What this task involves =>
According to the text on September baseball below, how long did the 13-inning game between the Tigers and the Rays last?

Selected excerpt =>

Tell that to the fans in Detroit on Tuesday.

The Tigers and Tampa Bay Rays played for 5 hours, 3 minutes before Detroit finally won 8-7 in 13 innings. The extra frames made the game take longer, but what really made it tedious was the ceaseless substituting by both teams, especially on the mound. The Tigers used 10 pitchers while the Rays used six.

Tampa Bay used 17 position players, including three designated hitters and three catchers. Detroit used three third basemen.

''Every time one manager makes a move, the other manager probably has two or three choices,'' Detroit skipper Brad Ausmus said. ''That's what happens when you expand rosters.''

Indeed, the expanded rosters in September give managers a chance to look for platoon advantages throughout the late innings - they hardly have to worry about running out of pitchers.

Last Monday, the Dodgers and Angels played a nine-inning game that felt like rush hour on the freeway with all of its stopping and starting. The Angels used nine pitchers, including eight in the final 4 2/3 innings. The Dodgers used seven pitchers, including six in the last three innings.

The Dodgers won 7-5 in 3:52.

''September baseball...when there are too many people available to play and timely games go to die,'' said a message on the Twitter account of Dodgers pitcher Brett Anderson.

The average nine-inning game this month has taken 3:03, compared to 2:55 before September, according to STATS. The average nine-inning game last September was 3:02.

Source information =>

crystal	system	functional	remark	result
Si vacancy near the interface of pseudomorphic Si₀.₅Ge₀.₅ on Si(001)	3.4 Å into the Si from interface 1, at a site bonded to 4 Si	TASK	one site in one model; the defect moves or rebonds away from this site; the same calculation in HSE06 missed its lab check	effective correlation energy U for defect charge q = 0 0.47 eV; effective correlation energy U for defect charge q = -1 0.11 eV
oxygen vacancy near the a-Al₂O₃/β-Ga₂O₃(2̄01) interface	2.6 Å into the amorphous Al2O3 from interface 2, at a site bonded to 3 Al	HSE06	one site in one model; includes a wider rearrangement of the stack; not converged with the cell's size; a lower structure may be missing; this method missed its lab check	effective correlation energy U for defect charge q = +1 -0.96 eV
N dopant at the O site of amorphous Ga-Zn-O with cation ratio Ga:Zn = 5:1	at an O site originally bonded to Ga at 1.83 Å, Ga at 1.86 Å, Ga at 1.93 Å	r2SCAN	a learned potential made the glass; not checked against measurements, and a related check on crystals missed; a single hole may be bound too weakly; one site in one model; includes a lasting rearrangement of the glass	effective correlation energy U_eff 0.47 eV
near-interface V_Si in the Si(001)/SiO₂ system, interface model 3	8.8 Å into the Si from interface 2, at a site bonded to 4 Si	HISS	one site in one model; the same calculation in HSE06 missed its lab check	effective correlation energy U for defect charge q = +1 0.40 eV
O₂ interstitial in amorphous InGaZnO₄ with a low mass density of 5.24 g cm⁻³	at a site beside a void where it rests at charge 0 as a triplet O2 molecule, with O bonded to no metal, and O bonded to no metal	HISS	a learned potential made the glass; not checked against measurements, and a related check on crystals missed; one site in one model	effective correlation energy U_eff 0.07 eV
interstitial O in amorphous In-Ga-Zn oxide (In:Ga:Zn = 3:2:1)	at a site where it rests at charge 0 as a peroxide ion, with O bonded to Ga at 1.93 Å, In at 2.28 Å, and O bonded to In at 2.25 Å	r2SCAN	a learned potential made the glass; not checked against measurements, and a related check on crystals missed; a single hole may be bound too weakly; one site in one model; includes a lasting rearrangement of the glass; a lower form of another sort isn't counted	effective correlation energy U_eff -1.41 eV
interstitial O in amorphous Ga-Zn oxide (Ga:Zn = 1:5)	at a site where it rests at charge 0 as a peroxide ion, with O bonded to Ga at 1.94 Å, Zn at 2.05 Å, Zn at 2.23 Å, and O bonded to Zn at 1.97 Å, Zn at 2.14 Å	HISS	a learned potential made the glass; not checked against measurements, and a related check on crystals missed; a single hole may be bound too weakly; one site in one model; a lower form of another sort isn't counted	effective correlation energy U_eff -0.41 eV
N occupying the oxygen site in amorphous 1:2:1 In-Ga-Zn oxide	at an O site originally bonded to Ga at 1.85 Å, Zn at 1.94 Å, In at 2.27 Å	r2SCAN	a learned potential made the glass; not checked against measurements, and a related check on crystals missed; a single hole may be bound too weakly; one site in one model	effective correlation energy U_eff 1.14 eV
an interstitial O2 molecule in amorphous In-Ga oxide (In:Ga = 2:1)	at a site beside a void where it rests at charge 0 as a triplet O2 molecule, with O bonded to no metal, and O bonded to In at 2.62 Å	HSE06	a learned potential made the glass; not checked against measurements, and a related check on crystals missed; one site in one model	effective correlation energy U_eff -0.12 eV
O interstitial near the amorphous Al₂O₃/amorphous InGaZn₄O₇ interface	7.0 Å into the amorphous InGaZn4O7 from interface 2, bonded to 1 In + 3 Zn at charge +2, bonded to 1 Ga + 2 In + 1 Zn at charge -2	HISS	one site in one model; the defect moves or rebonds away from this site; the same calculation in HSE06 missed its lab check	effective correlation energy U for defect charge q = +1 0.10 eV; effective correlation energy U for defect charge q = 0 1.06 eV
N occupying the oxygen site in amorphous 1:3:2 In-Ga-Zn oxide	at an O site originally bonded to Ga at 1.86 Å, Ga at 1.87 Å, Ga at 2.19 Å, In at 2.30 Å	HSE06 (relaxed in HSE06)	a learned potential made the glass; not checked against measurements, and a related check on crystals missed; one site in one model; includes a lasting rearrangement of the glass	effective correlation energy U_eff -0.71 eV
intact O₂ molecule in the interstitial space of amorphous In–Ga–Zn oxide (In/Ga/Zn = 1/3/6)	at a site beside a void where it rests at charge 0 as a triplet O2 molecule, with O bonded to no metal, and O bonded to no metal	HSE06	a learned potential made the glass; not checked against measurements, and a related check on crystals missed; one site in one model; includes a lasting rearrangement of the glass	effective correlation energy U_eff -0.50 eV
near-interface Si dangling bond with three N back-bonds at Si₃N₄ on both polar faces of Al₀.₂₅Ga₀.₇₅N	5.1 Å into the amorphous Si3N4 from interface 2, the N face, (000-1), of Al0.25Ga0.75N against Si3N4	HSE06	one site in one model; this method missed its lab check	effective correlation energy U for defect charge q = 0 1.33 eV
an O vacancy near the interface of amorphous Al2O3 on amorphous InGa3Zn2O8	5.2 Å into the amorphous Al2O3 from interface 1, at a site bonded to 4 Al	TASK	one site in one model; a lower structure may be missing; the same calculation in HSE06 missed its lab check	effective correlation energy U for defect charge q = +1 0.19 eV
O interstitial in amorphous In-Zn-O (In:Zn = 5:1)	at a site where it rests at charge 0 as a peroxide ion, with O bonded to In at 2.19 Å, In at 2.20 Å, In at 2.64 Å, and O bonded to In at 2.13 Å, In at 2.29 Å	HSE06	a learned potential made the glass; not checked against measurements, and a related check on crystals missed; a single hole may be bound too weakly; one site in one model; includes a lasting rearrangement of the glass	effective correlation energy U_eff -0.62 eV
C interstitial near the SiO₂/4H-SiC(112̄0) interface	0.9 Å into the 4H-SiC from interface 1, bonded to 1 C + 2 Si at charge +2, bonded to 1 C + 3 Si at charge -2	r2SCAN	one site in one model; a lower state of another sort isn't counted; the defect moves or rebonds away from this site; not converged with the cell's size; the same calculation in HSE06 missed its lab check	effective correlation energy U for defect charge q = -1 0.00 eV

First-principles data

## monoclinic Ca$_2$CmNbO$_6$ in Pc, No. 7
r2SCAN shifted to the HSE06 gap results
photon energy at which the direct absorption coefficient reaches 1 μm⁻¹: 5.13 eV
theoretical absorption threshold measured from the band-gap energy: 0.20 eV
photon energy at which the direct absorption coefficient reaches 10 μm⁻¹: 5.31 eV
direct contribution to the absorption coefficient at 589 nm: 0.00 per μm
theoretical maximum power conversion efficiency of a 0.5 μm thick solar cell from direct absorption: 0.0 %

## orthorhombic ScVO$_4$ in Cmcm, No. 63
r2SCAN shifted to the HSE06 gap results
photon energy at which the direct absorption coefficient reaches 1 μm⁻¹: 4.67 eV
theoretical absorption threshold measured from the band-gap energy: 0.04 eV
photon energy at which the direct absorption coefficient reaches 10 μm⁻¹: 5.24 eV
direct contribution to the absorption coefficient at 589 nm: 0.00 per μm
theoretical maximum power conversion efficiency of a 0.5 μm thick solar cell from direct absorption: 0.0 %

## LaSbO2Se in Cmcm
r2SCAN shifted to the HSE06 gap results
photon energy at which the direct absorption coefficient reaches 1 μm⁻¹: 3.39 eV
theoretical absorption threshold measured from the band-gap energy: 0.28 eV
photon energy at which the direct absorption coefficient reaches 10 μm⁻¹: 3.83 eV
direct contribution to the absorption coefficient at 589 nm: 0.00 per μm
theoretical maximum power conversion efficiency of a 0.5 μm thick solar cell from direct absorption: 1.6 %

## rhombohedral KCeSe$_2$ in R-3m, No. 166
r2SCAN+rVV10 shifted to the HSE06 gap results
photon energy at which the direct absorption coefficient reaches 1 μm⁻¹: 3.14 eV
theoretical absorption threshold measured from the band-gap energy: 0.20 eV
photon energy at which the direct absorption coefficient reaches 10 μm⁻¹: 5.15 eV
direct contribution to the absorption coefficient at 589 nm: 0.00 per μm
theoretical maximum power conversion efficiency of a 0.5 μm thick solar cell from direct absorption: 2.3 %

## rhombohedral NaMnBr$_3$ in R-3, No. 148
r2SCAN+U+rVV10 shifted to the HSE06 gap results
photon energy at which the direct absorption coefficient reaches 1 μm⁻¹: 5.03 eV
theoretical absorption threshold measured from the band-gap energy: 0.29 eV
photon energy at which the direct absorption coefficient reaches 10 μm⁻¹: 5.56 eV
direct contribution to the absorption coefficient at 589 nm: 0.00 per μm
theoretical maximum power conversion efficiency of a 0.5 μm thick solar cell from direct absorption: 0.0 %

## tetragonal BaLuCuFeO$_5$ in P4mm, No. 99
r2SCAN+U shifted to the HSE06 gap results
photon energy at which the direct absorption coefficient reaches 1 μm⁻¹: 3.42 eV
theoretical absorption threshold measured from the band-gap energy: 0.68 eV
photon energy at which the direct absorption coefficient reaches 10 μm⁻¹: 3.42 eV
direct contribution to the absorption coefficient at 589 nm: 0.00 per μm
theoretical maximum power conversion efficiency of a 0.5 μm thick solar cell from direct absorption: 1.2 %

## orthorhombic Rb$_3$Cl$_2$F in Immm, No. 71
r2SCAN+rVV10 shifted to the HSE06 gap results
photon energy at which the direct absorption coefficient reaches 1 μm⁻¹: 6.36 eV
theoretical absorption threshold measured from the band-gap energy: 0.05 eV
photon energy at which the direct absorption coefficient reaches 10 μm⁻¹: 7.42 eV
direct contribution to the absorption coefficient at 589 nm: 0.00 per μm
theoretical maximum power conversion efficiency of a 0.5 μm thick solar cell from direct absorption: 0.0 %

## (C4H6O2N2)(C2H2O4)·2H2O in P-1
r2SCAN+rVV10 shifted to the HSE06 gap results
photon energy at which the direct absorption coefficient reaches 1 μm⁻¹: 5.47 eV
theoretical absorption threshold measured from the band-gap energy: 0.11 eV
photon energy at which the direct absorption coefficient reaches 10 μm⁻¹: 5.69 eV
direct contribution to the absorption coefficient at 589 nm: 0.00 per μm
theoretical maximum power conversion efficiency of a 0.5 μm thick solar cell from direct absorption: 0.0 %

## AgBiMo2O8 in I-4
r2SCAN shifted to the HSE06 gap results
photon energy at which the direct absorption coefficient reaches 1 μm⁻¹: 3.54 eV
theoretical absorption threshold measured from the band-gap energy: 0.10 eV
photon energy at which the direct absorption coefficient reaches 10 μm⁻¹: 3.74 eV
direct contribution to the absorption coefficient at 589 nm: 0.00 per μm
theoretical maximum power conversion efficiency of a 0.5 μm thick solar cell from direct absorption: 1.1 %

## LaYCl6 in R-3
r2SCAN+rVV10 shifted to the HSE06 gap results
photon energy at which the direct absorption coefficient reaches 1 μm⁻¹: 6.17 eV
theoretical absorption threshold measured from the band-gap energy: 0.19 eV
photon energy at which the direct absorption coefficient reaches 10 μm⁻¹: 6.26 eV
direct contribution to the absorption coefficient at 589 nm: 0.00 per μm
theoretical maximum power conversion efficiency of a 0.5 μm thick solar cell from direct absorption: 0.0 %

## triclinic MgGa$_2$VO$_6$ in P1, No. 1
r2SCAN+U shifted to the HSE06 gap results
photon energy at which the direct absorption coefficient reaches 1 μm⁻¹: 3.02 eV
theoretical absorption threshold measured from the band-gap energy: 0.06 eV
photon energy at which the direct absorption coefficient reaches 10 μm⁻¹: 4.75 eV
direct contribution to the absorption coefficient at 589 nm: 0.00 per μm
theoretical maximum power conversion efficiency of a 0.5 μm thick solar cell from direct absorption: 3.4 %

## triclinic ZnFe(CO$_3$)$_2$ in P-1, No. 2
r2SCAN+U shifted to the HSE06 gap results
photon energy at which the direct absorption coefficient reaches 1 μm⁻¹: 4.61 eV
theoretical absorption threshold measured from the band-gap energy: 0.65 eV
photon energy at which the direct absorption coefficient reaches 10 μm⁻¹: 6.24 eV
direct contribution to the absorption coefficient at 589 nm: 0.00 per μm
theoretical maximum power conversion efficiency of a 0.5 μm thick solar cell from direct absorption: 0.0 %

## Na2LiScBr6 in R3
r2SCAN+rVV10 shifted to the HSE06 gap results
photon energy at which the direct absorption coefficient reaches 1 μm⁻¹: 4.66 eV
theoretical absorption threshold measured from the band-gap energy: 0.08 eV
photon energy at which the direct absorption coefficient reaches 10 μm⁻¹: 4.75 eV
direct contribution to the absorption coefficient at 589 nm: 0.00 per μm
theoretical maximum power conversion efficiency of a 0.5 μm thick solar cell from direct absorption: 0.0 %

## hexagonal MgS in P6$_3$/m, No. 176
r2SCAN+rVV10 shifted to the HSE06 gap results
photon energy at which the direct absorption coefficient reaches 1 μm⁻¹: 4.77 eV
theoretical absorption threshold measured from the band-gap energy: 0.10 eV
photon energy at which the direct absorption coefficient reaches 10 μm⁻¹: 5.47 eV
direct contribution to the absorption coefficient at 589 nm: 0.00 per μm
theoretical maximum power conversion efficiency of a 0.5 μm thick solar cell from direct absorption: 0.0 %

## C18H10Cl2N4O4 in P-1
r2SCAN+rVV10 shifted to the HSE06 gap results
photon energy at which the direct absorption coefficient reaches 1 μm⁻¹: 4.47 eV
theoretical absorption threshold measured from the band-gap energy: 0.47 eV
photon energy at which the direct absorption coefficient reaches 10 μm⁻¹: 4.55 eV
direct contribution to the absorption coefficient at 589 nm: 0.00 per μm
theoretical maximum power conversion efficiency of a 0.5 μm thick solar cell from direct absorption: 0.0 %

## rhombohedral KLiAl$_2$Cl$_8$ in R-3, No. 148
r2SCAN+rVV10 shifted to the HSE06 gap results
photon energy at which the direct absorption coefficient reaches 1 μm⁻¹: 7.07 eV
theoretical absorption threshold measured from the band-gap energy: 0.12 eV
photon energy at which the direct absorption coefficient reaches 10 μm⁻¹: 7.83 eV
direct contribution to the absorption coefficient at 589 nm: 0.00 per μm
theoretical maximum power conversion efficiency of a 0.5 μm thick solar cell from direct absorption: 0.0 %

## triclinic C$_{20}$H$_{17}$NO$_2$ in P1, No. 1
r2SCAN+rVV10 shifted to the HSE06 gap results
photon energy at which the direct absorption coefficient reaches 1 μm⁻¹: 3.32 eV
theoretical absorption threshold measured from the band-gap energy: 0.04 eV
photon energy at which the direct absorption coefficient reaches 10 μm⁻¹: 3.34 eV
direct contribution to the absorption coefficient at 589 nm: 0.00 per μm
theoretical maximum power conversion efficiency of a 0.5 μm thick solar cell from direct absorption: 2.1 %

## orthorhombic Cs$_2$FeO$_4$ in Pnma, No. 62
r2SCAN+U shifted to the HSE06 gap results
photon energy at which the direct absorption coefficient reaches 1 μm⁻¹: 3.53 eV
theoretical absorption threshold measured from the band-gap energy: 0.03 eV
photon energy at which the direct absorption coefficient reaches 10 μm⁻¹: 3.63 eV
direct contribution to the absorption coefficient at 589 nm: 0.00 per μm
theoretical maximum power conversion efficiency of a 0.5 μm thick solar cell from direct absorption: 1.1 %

Solution =>
The game lasted 5 hours, 3 minutes.